In correctness of the general relativity equations I am not less convinced than you. For I have found an alternative way of their derivation, very different from the one accepted in GR. I investigated the uniform regularities that must be satisfied by massless fields. And I managed to find for these regularities concrete relativistic formulations. If you are interested, I will list them.

1) The full energy of matter in a massless field is the sum of its kinetic and potential components.

2) The total action of matter in a massless field is the sum of its own action and the action of interaction with the field.

3) The kinetic energy-momentum four-vector of a point particle is mc times its velocity four-vector.

4) Sources of massless fields are conserved.

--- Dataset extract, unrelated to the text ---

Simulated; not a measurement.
{"formula": "CaMg30TiO32", "space_group": "P4/mmm", "property": "relaxed structure and formation energy", "method": {"name": "r²SCAN+U (U = 1.4 eV on Ti)", "program": "dft", "known_error": "On oxides and halides with a U in our tests, it missed measured formation enthalpies by 0.03 eV per atom and volumes by 1% on average. Its competing phases and elements may have used any of our builds. Put on one zero, their energies agreed within 0.13 meV per atom in nine of ten, but about one magnetic run in fifty ended in another state."}, "notes": ["A learned potential took the relaxation's first steps, and DFT finished it. No distortion of lower symmetry was looked for, except any that an order of spins or orbitals brings, so the crystal may be unstable against one.", "The hull is built from a list of measured and predicted phases of these elements, in the same method. Most of those were relaxed by a learned potential and then loosely by DFT, which in a few left the potential's cell as it was.", "The energies of the metals with a U, and of O₂, F₂ and Cl₂, each have a shift that is fitted to measured formation enthalpies.", "A label such as Mg1 counts that element's sites, in the structure's order.", "The formation energy is relative to fcc Ca, hcp Mg, Ti's fitted energy and O₂'s fitted energy.", "Our list of phases has no other structure of this formula, so none was compared.", "The relaxed crystal is itself among the listed phases, one from the Materials Project.", "In our tests on oxides, the gap in r²SCAN with a U missed measured ones by 0.5 eV on average, and was about as often too wide as too narrow.", "r²SCAN+U can choose the wrong magnetic order, or give one to a crystal that really has none."], "caution": "Some of these results are doubtful; see the notes after them.", "values": {"formation_energy_eV_per_atom": -3.011, "energy_above_hull_meV_per_atom": 33, "band_gap_eV": 1.21, "density_g_per_cm3": 3.62, "volume_Å3_per_atom": 9.52, "magnetic_order": "ferromagnetic", "kind_of_order_is_decided_in_this_method": false, "net_moment_μB_per_formula_unit": 2.0, "dimensions_of_bonding": 3, "is_polar": false, "nearest_neighbours_Å": {"Mg–O": 2.01, "Ti–O": 2.07, "Ca–O": 2.18}, "neighbours": {"Ca": "6 O (2 at 2.18 and 4 at 2.23 Å) [CaO₆ octahedron]", "Mg1, Mg2, Mg3 and Mg4": "6 O at 2.01 to 2.14 Å [MgO₆ octahedron]", "Mg5, Mg6, Mg7 and Mg8": "6 O at 2.08 to 2.16 Å [MgO₆ octahedron, angles 88 to 95°]", "Ti": "6 O (2 at 2.07 and 4 at 2.20 Å) [TiO₆ octahedron]", "O1": "1 Ti at 2.07 Å, 4 Mg at 2.16 Å and 1 Ca at 2.18 Å", "O2, O3, O6, O7 and O8": "6 Mg at 2.08 to 2.14 Å", "O4": "5 Mg (1 at 2.01, 2 at 2.14 and 2 at 2.15 Å) and 1 Ca at 2.23 Å", "O5": "5 Mg (1 at 2.04, 2 at 2.11 and 2 at 2.13 Å) and 1 Ti at 2.20 Å"}, "shortest_distances_of_other_pairs_Å": {"Mg–Mg": 2.96, "Mg–Ti": 3.01, "Ca–Mg": 3.03}, "lowest_mixture_of_other_formulas": [{"formula": "MgO", "space_group": "Fm-3m", "share_of_atoms": 0.938, "formation_energy_eV_per_atom": -3.047, "structure_is_from": "the Materials Project"}, {"formula": "CaTi2O4", "space_group": "Cmcm", "share_of_atoms": 0.036, "formation_energy_eV_per_atom": -3.281, "structure_is_from": "the Materials Project"}, {"formula": "CaO", "space_group": "Fm-3m", "share_of_atoms": 0.021, "formation_energy_eV_per_atom": -3.293, "structure_is_from": "the Materials Project"}, {"formula": "Ti", "share_of_atoms": 0.005}], "energy_above_that_mixture_meV_per_atom": 33}, "structure": {"cell": {"a": 8.473, "c": 8.486}, "sites": [["Ca", "1a", 0, 0, 0], ["Mg", "1c", 0.5, 0.5, 0], ["Mg", "1d", 0.5, 0.5, 0.5], ["Mg", "2e", 0, 0.5, 0.5], ["Mg", "2f", 0, 0.5, 0], ["Mg", "4j", 0.2532, 0.2532, 0], ["Mg", "4k", 0.2509, 0.2509, 0.5], ["Mg", "8s", 0.2547, 0, 0.2517], ["Mg", "8t", 0.2506, 0.5, 0.2504], ["Ti", "1b", 0, 0, 0.5], ["O", "2g", 0, 0, 0.2565], ["O", "2h", 0.5, 0.5, 0.2503], ["O", "4i", 0, 0.5, 0.2511], ["O", "4l", 0.2631, 0, 0], ["O", "4m", 0.2591, 0, 0.5], ["O", "4n", 0.2524, 0.5, 0], ["O", "4o", 0.2515, 0.5, 0.5], ["O", "8r", 0.2498, 0.2498, 0.25]], "relaxed_in": "r²SCAN+U (U = 1.4 eV on Ti)", "before_relaxation": {"source": "a calculated one from the Alexandria database", "space_group": "P4/mmm", "cell": {"a": 8.581, "c": 8.575}, "sites": [["Ca", "1a", 0, 0, 0], ["Mg", "1c", 0.5, 0.5, 0], ["Mg", "1d", 0.5, 0.5, 0.5], ["Mg", "2e", 0, 0.5, 0.5], ["Mg", "2f", 0, 0.5, 0], ["Mg", "4j", 0.2531, 0.2531, 0], ["Mg", "4k", 0.2506, 0.2506, 0.5], ["Mg", "8s", 0.2551, 0, 0.2517], ["Mg", "8t", 0.2507, 0.5, 0.2504], ["Ti", "1b", 0, 0, 0.5], ["O", "2g", 0, 0, 0.2597], ["O", "2h", 0.5, 0.5, 0.2503], ["O", "4i", 0, 0.5, 0.2515], ["O", "4l", 0.2625, 0, 0], ["O", "4m", 0.2571, 0, 0.5], ["O", "4n", 0.2522, 0.5, 0], ["O", "4o", 0.2511, 0.5, 0.5], ["O", "8r", 0.2496, 0.2496, 0.2499]]}}, "notes_on_the_results": {"notes": ["Another state ties with parallel spins, which are shown by convention.", "Through its 6 O, Ca shares edges with 12 Mg, and corners with 4 Mg and 2 Ti. Through its 6 O, each Mg shares edges with 0 to 1 Ca, 10 to 12 Mg and 0 to 1 Ti, and corners with 0 to 2 Ca, 4 to 6 Mg (Mg–O–Mg 175 to 180°) and 0 to 2 Ti. Through its 6 O, Ti shares edges with 12 Mg, and corners with 2 Ca and 4 Mg.", "The lowest calculated mixture of competing phases rests on the fitted energy of Ti, with which that metal's compounds are usually off by 0.1 eV for each of its atoms, and seldom by over 0.3. Alloys and other metal-rich compounds of Ti are left out in r²SCAN+U, and one of them might lower the mixture.", "The magnetic order is undecided, since the lowest states are too close to rank with confidence. The spins lie 8.5 Å or more apart and hardly couple, so they would be paramagnetic at all but the lowest temperatures.", "Occupations of the d shells' natural orbitals, out of 1 for each spin, with U = 1.4 eV on Ti: Ti, majority 0.98 × 2, 0.17, 0.14, 0.08 and minority 0.15, 0.13, 0.07, 0.06, 0.05.", "The electrons with a U may settle in several states, and this is the lowest that a search found in this cell. The orbitals with a U have less symmetry than the starting structure, and the atoms were free to follow.", "Whether the band gap is direct is left open, since the calculated cell is nearly 32 copies of a smaller one, whose bands it folds together."]}, "run_times": {"relaxation_and_ground_state": ["The learned potential PET-MAD, first guess at the structure, which DFT may not use (64 atoms): 15 s on 4 vCPUs (AMD EPYC).", "r²SCAN+U single point (64 atoms, 3×3×3 k-mesh, spin-polarised): 57 s on 16 vCPUs (Intel Xeon).", "r²SCAN+U search for the lowest filling of the orbitals (64 atoms, 4 k-points, spin-polarised, light settings): 3.4 min on 16 vCPUs (Intel Xeon).", "r²SCAN+U search for the lowest filling of the orbitals (64 atoms, 4 k-points, spin-polarised, light settings): 90 s on 4 vCPUs (Intel Xeon).", "r²SCAN+U single point, 15 runs (spin-polarised): from 11 s (64 atoms, 16 k-points, light settings) to 57 s (128 atoms, 8 k-points, light settings) on 16 vCPUs, summing to 8.0 min.", "r²SCAN+U single point (64 atoms, 16 k-points, light settings): 29 s on 4 vCPUs (Intel Xeon).", "r²SCAN+U relaxation, 5 runs (spin-polarised): from 39 s (64 atoms, 108 k-points, 2 steps) to 3.2 min (128 atoms, 54 k-points, 2 steps) on 16 vCPUs, summing to 7.8 min.", "r²SCAN+U single point with band energies, 2 runs (64 atoms, 108 k-points, spin-polarised): 38 s (bands at 14 k-points) and 57 s (bands at 35 k-points) on 16 vCPUs (AMD EPYC).", "Together these used 5.9 vCPU-hours."]}}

5) Weak massless fields propagate from their sources at the speed of light, and their strengths satisfy the inverse squares law.

An amazing thing has turned out. If we assume that the source of the field is a scalar, then the Maxwell equations are derived from these laws. If we take kinetic energy-momentum as a source, then Einstein's equations are derived. At the same time the circumstance why in the gravitational field the pseudo-Riemannian geometry is observed is also explained. That is the geometry with a quadratic interval, and not any Finsler geometry.

>> If so, this all would just be a different formalism of GR, like Teleparallelism.

The equations are really the same, and the observed results are the same. Only physical sense of them turns out to be very different. Einstein's treatment with space-time metric contradicts methods of field quantization used for the Standard Model, and my treatment does not.